Oscar nominations are set to be announced tomorrow morning at 5:30 AM PT (8:30 AM ET). There will surely be a few snubs and surprises, as there always are, but I've got a feeling that consensus thinking is really going to leave its mark this year. The build-up towards nominations is probably as exciting as it gets for awards season, as there's always that glimmer of hope for movies that you'd really like to see make the cut.

Here's a list of some underdogs that I'd like to see grab a surprise nomination tomorrow morning...
  • 127 Hour's Danny Boyle for Best Director
  • The Ghost Writer for Best Picture
  • Biutiful's Javier Bardem for Best Actor
  • Shutter Island's Leonardo Dicaprio for Best Actor
  • Easy A's Emma Stone for Best Actress
  • Conviction's Sam Rockwell for Best Supporting Actor
  • The Ghost Writer for Best Adapted Screenplay
  • Greenberg for Best Original Screenplay
  • Winter's Bone for Cinematography
Final Predictions in major categories after the jump...

Aim of the task
According to the text on Oscar nominations, which film would the writer like to see get a surprise nomination for Cinematography? Please give only its title.

Provided material
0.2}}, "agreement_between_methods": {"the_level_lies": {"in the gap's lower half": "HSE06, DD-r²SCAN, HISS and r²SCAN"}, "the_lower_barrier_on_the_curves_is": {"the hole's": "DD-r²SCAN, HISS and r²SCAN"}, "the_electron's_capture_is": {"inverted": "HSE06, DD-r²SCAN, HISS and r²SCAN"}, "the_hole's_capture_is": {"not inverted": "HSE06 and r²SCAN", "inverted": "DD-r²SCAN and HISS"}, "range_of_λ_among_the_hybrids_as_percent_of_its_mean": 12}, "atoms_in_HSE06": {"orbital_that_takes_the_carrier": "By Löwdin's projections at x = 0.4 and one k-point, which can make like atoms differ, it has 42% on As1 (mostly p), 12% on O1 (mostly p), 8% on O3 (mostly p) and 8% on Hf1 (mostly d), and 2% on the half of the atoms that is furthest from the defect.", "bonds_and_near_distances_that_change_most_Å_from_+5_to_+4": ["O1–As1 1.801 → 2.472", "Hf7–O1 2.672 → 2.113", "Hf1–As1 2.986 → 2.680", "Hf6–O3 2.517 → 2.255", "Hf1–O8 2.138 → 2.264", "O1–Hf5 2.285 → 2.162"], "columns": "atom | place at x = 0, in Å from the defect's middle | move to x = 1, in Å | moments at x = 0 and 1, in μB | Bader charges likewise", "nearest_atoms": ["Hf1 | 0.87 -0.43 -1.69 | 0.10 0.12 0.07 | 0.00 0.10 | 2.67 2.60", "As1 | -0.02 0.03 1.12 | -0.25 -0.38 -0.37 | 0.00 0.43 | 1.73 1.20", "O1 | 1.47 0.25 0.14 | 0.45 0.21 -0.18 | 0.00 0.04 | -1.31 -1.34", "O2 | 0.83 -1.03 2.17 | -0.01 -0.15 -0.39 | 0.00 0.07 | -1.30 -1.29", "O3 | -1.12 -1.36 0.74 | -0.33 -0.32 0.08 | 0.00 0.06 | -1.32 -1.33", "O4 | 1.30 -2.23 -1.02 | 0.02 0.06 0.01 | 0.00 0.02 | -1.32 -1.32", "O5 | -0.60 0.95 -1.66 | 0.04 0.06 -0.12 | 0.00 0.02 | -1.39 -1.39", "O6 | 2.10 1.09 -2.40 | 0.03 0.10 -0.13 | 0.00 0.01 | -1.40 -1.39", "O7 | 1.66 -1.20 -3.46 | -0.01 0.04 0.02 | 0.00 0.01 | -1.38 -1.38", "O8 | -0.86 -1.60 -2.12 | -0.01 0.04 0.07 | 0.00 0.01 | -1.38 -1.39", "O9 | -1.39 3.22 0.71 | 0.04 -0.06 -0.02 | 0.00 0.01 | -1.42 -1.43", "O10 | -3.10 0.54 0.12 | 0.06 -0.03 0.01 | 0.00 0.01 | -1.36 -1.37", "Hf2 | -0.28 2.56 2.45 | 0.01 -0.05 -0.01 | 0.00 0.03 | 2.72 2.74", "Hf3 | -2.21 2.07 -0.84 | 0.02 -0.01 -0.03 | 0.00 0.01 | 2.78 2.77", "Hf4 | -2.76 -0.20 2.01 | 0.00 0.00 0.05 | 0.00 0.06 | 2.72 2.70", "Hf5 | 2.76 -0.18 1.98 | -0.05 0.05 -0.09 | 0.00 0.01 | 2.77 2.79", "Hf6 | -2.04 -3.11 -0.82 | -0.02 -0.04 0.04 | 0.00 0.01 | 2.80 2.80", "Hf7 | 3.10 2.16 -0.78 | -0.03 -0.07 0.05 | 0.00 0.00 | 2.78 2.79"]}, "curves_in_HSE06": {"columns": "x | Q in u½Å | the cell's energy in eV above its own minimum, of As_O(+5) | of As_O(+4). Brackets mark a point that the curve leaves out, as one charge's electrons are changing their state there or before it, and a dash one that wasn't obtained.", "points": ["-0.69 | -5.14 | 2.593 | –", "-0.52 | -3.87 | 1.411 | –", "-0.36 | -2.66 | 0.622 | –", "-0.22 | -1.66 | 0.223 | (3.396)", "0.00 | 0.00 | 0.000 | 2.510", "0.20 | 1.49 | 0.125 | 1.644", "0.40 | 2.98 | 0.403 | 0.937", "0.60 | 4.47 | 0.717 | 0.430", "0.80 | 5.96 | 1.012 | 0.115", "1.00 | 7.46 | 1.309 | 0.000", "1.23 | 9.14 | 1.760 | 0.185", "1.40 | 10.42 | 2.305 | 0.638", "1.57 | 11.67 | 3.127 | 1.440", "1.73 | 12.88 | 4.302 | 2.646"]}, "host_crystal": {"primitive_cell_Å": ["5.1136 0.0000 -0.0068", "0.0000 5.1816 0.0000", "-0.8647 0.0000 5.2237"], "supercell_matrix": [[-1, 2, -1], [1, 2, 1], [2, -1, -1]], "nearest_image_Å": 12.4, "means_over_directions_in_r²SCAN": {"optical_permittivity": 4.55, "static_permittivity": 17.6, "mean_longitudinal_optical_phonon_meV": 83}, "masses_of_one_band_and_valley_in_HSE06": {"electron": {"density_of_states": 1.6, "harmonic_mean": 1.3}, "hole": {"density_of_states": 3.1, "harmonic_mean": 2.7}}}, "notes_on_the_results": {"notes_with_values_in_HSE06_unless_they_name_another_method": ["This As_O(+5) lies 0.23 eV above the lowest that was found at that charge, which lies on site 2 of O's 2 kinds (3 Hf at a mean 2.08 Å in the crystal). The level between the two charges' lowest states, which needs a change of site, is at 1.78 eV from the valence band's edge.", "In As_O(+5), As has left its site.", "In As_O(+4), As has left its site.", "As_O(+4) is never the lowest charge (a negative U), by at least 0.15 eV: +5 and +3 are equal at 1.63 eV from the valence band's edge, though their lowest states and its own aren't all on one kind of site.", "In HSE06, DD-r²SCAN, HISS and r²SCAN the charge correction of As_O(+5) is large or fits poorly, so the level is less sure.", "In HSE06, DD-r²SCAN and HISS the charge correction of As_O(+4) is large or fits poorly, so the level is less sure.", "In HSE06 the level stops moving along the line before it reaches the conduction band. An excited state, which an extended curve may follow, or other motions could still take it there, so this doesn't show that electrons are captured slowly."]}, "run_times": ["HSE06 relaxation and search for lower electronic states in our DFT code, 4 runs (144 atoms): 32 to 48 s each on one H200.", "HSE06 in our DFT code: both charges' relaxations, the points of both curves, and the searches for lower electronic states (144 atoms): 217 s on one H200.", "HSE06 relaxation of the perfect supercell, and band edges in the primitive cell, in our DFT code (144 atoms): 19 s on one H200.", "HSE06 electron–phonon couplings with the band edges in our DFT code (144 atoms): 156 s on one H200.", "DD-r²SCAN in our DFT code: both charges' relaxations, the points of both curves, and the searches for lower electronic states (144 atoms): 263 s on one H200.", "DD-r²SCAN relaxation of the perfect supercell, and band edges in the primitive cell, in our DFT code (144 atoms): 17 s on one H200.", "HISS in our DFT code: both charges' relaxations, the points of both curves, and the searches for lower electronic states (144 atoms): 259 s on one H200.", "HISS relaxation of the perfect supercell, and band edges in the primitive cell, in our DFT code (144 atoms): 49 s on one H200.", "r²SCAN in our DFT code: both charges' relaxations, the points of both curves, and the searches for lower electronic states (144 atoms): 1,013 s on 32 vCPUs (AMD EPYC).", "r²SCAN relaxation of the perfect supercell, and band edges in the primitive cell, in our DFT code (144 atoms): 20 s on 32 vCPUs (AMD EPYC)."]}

Output for this exercise
Winter's Bone